Dr Mian was a senior lecturer at Coventry. Her superiors received a complaint from the University of Greenwich about a reference provided to them in respect of one of Dr Mian’s former colleagues, Dr Javed. The reference had purportedly been written by Dr Mian. A search was therefore conducted of her computer; three files were found with slightly differing references for Dr Javed, which were very similar to the one received by Greenwich. Dr Mian was therefore invited to an investigatory interview.
Her case was that Dr Javed had asked her to be his referee and had sent her his suggested references, which she had saved onto her computer (the files that had been found). However, she had not felt that these references were accurate, and when asked by an institution to provide them with a reference, she had written a much shorter and, in her view, more accurate reference and sent it on. However, she could not recall which institution she had sent the reference too, nor had she saved a copy of this reference, so was unable to produce it. She denied sending the reference that had been received by Greenwich, and surmised that Dr Javed must have intercepted the written request from Greenwich which would have been put in her pigeon hole, and responded to it without her knowledge or consent. She also asserted that she would not consider herself to be on friendly terms with Dr Javed, and in fact found him difficult. However, she had never complained about him to her superiors and in fact their view was that Dr Mian and Dr Javed got on well.
The investigator was not satisfied with the explanation provided by Dr Mian and considered that disciplinary charges should be brought against her for complicity with Dr Javed in the preparation of false references. After further investigation and having heard from Dr Mian herself, the independent assessor conducting the disciplinary hearing decided that the charge was not substantiated, although he made clear that it was not an easy case. Dr Mian had been signed off sick just prior to the disciplinary hearing, and did not actually return to Coventry; she subsequently obtained employment elsewhere.
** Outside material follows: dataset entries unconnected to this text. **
DFT results

InFeF6 (#2), -1.5% uniaxial strain along [11-20] / SevenNet-l3i5 (machine-learned potential) / highest Gamma-point phonon wavenumber of the calculated cell 606.3 cm^-1 / energy relative to the unstrained structure 0.282 meV/atom / σ (uniaxial, tension positive) -0.397 GPa
BaIn2TeSe3 (#5) / MACE-MPA-0 (machine-learned potential) / highest Gamma-point phonon wavenumber of the calculated cell 215.8 cm^-1 / alloy formation enthalpy from the I422 parent compounds BaIn2Te4 and BaIn2Se4 13.48 meV/atom
scheelite strontium tungstate / r2SCAN meta-GGA / highest Gamma-point phonon wavenumber of the calculated cell 933.1 cm^-1
Ca2MnN2 (C2/m) / MACE-MPA-0 (machine-learned potential) (remark: not the ground state) / highest Gamma-point phonon wavenumber of the calculated cell 563.2 cm^-1
NiPd3In8 (#221) / r2SCAN meta-GGA / highest Gamma-point phonon wavenumber of the calculated cell 179.4 cm^-1 / alloy formation enthalpy from the Fm-3m parent compounds PdIn2 and NiIn2 1.193 meV/atom
Mg2Al3GaO8 (R-3m) / HSE06 hybrid DFT / highest Gamma-point phonon wavenumber of the calculated cell 755.4 cm^-1 / alloy formation enthalpy from the Fd-3m parent compounds MgAl2O4 and MgGa2O4 5.558 meV/atom
Ta4Nb4NiPd3 (#107) / r2SCAN meta-GGA (remark: doubtful: the k-mesh, or the interpolation on it, may be too coarse) / highest Gamma-point phonon wavenumber of the calculated cell 254.1 cm^-1
CsK2H6N3 (#8) / PET-OMat-S (machine-learned potential) / highest Gamma-point phonon wavenumber of the calculated cell 3371 cm^-1
RaCaBr4 (#12) / DFT (PBEsol) / highest Gamma-point phonon wavenumber of the calculated cell 170.5 cm^-1
AgNCS (#11) / rVV10 / highest Gamma-point phonon wavenumber of the calculated cell 2032 cm^-1
NiGe (Pm-3m) / PET-OMat-S (machine-learned potential) / highest Gamma-point phonon wavenumber of the calculated cell 191.1 cm^-1
B3 beryllium sulfide / r2SCAN meta-GGA / highest Gamma-point phonon wavenumber of the calculated cell 660.6 cm^-1
Mg2Zn2S3Se (Cmm2) / PET-OMAD-S (machine-learned potential) / highest Gamma-point phonon wavenumber of the calculated cell 342.6 cm^-1
CaSO2 (#41) / Hartree-Fock / highest Gamma-point phonon wavenumber of the calculated cell 973.0 cm^-1
zinc-blende ZnO / PET-OMat-S (machine-learned potential) / highest Gamma-point phonon wavenumber of the calculated cell 516.4 cm^-1
Cd4SnSiO8 (#10) / r2SCAN meta-GGA / highest Gamma-point phonon wavenumber of the calculated cell 792.8 cm^-1
Cs2PbClI2Br3 (#42) / PET-OMat-S (machine-learned potential) / highest Gamma-point phonon wavenumber of the calculated cell 208.8 cm^-1
Tl2GeCl5Br (#107) / HSE06 hybrid DFT / highest Gamma-point phonon wavenumber of the calculated cell 310.4 cm^-1
NaAlHfPbO6 (#146) / r2SCAN meta-GGA / highest Gamma-point phonon wavenumber of the calculated cell 733.0 cm^-1 / alloy formation enthalpy from the R3 parent compounds NaAlPb2O6 and NaAlHf2O6 6.948 meV/atom
In2Sn2BiSb (#115) / HSE06 hybrid DFT (remark: doubtful: the cells may differ in a second way, such as a distortion that only some of them made, so their differences needn't come from the stated change) / highest Gamma-point phonon wavenumber of the calculated cell 107.8 cm^-1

Dr Mian then brought civil proceedings against Coventry alleging that they had acted in breach of contract and/or negligently so as to cause her psychiatric injury, in commencing disciplinary proceedings against her without first undertaking further enquiries.
The judge accepted her argument that had those investigations been undertaken before the decision was made to commence disciplinary action rather than after, then they would not have been instigated as it would have been established that there was an insufficient basis for them.
Coventry appealed to the Court of Appeal. The Court reiterated that the correct test in such a case of negligence was whether a reasonable employer would have started disciplinary proceedings in those circumstances. They acknowledged that there was clearly evidence at the time when disciplinary proceedings were commenced that suggested that there might have been wrongdoing on Dr Mian’s part. The key to the case was Dr Mian’s credibility, and ultimately the assessor decided that he believed her account. She was also supported to a certain extent in her depiction of Dr Javed by another colleague who was interviewed as part of the disciplinary process.
The Court of Appeal therefore found that the judge had erred as it appeared that he had considered the case based on the overall findings of the disciplinary panel rather than what was known when the process was instituted. They accepted Coventry’ argument that their actions were not unreasonable in the circumstances, and the judge’s finding was overturned.
This case reiterates the argument that an employer needs to ensure that when it commences disciplinary proceedings against an employee, there are clearly reasonable grounds for doing so, usually based on there being sufficient evidence to suggest that there is a case to answer. It is immaterial whether, at the conclusion of the process, the alleged misconduct is found to have occurred or not. But where an employer does not have sufficient grounds for pursuing an allegation, they leave themselves open to a challenge of negligence.